When I worked at Morgan Stanley (formerly Dean Witter Reynolds Inc.), I was one of the Financial Advisors who was blessed with a comparably large percentage of IPO (initial public offerings of stock) shares to give away to clients.
Here’s how it worked:
The company allocated IPO shares on a percentage basis to the branch offices based on the percentage of syndicate deals the offices participated in.
A syndicate deal is a secondary stock offering. For example, if a company like Procter & Gamble needed money to fund a new plant in Brazil, they might raise the money by issuing more stock. We would offer the stock to clients without commissions, and usually at a slightly lower price than the closing share price that day. The companies involved were quite often utility companies.
The syndicate deals always took place after the close of the market. The deals took place quickly, sometimes without warning. There was no time to chat with the clients. I called them and told them that I could give them shares in XYZ company without them paying a commission, and they had to decide at that moment.
It sounds aggressive and arm-twisting, but it really wasn’t. As a Financial Advisor, I had maybe fifty clients I could call upon who might say “yes” to such an offer, who were familiar with the process, and who were grateful for the opportunity. There was no glamour in it. The clients were usually mature investors looking for dividend yield through utility stocks.
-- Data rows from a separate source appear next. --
Within LDA, GeWO5 (I4mm) is found to have a computed direct band gap of 1.834 eV.
3R-molybdenum disulfide was studied in HSE06@PBE, where its computed direct band gap equals 2.344 eV.
Mg3S2Se (P3m1) was studied in HSE06, where its computed direct band gap equals 3.761 eV.
K2BiNbO6 (Fm-3m) (in the K2TaNbO6 lattice) was studied in GW (G₀W₀@PBEsol), where its computed direct band gap equals 2.184 eV.
double perovskite K2AgSbCl6 was studied in HSE06@PBE, where its computed direct band gap equals 3.339 eV.
Ca2ZrTiO6 (Fm-3m) was studied in PBEsol+U, where its computed direct band gap equals 2.582 eV.
Measurements on Sr2InTaO6 (P21/c) find a band gap of 3.84 eV (powder, diffuse reflectance). Within HSE06@PBE, Sr2InTaO6 (I4/m) is found to have a computed direct band gap of 6.056 eV.
aluminum chloride (R-3) was studied in HSE06, where its computed direct band gap equals 6.738 eV.
Within r2SCAN+rVV10, ruthenium tetroxide (C2/c) (under 4 GPa) is found to have a computed direct band gap of 2.496 eV.
ordered Hg0.5Zn0.5S0.875Se0.125 (P3m1) was studied in PBE, where its computed direct band gap equals 0.153 eV.
In experiments on unstrained BaZrO3 (cubic perovskite, Pm-3m), the smallest direct gap is 5.3 eV (Gamma-Gamma). Within GW (G₀W₀@PBE), cubic perovskite barium zirconate ((001) in-plane biaxial strain of +4.5%) is found to have a computed direct band gap of 4.442 eV.
WMoO6 (P4cc) (-1.5% biaxial strain in the (100) plane, other dimensions held) was studied in PBE, where its computed direct band gap equals 0.816 eV.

| formula | symmetry | theory | remark | energy of formation [eV/atom] |
|---|---|---|---|---|
| cubic sodium lithium oxide (Na3LiO2) | Pn-3m, #224 | r2SCAN+rVV10 | doubtful: it includes the strain energy of another functional's geometry | -1.49 |
| Ba3ZnP2O | P4/mmm | PBEsol | doubtful: it includes the strain energy of another functional's geometry | -1.21 |
| hexagonal terbium nickel aluminum sulfide (Tb3NiAlS7) | P63, #173 | PBE | - | -1.86 |
| TaIrCoAl | P4mm | PBEsol | - | -0.60 |
| orthorhombic barium strontium hafnium oxide (BaSrHf2O6) | Amm2, #38 | r2SCAN | - | -3.50 |
| MnCoPd3Fe3 | Pmm2 | SevenNet-l3i5 (machine-learned potential) | - | -0.06 |
| cubic lead ruthenium oxide (PbRuO3) | Pm-3m, #221 | PBEsol | - | -0.97 |
| hexagonal Mg2MoP2F | P-6m2, #187 | r2SCAN | doubtful: it includes the strain energy of another functional's geometry | -1.10 |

If my branch office did 1.43% of the company’s syndicate deals, then my branch office was allocated 1.43% of the company’s retail IPO offerings. (By “retail”, I mean that a certain amount of the IPO offerings were, of course, allocated to institutional clients as well.) If I personally did 28% of my branch office’s syndicate business, then I received 28% of my branch office’s IPO allocations. The numbers were updated constantly. We had about 50 Financial Advisors in my branch office, the vast majority of whom never participated in IPOs.
If you had a Financial Advisor who told you that they couldn’t get you shares of an IPO, and they gave you various excuses, the real answer was this: either they didn’t receive ANY shares from the Branch Manager because they didn’t generally participate in syndicate deals; or they received some shares of an IPO, but they gave those shares to other customers. It would have been unusual for me to receive enough shares of a “hot” IPO to distribute to more than 3-5 clients, and I did a lot of syndicate business.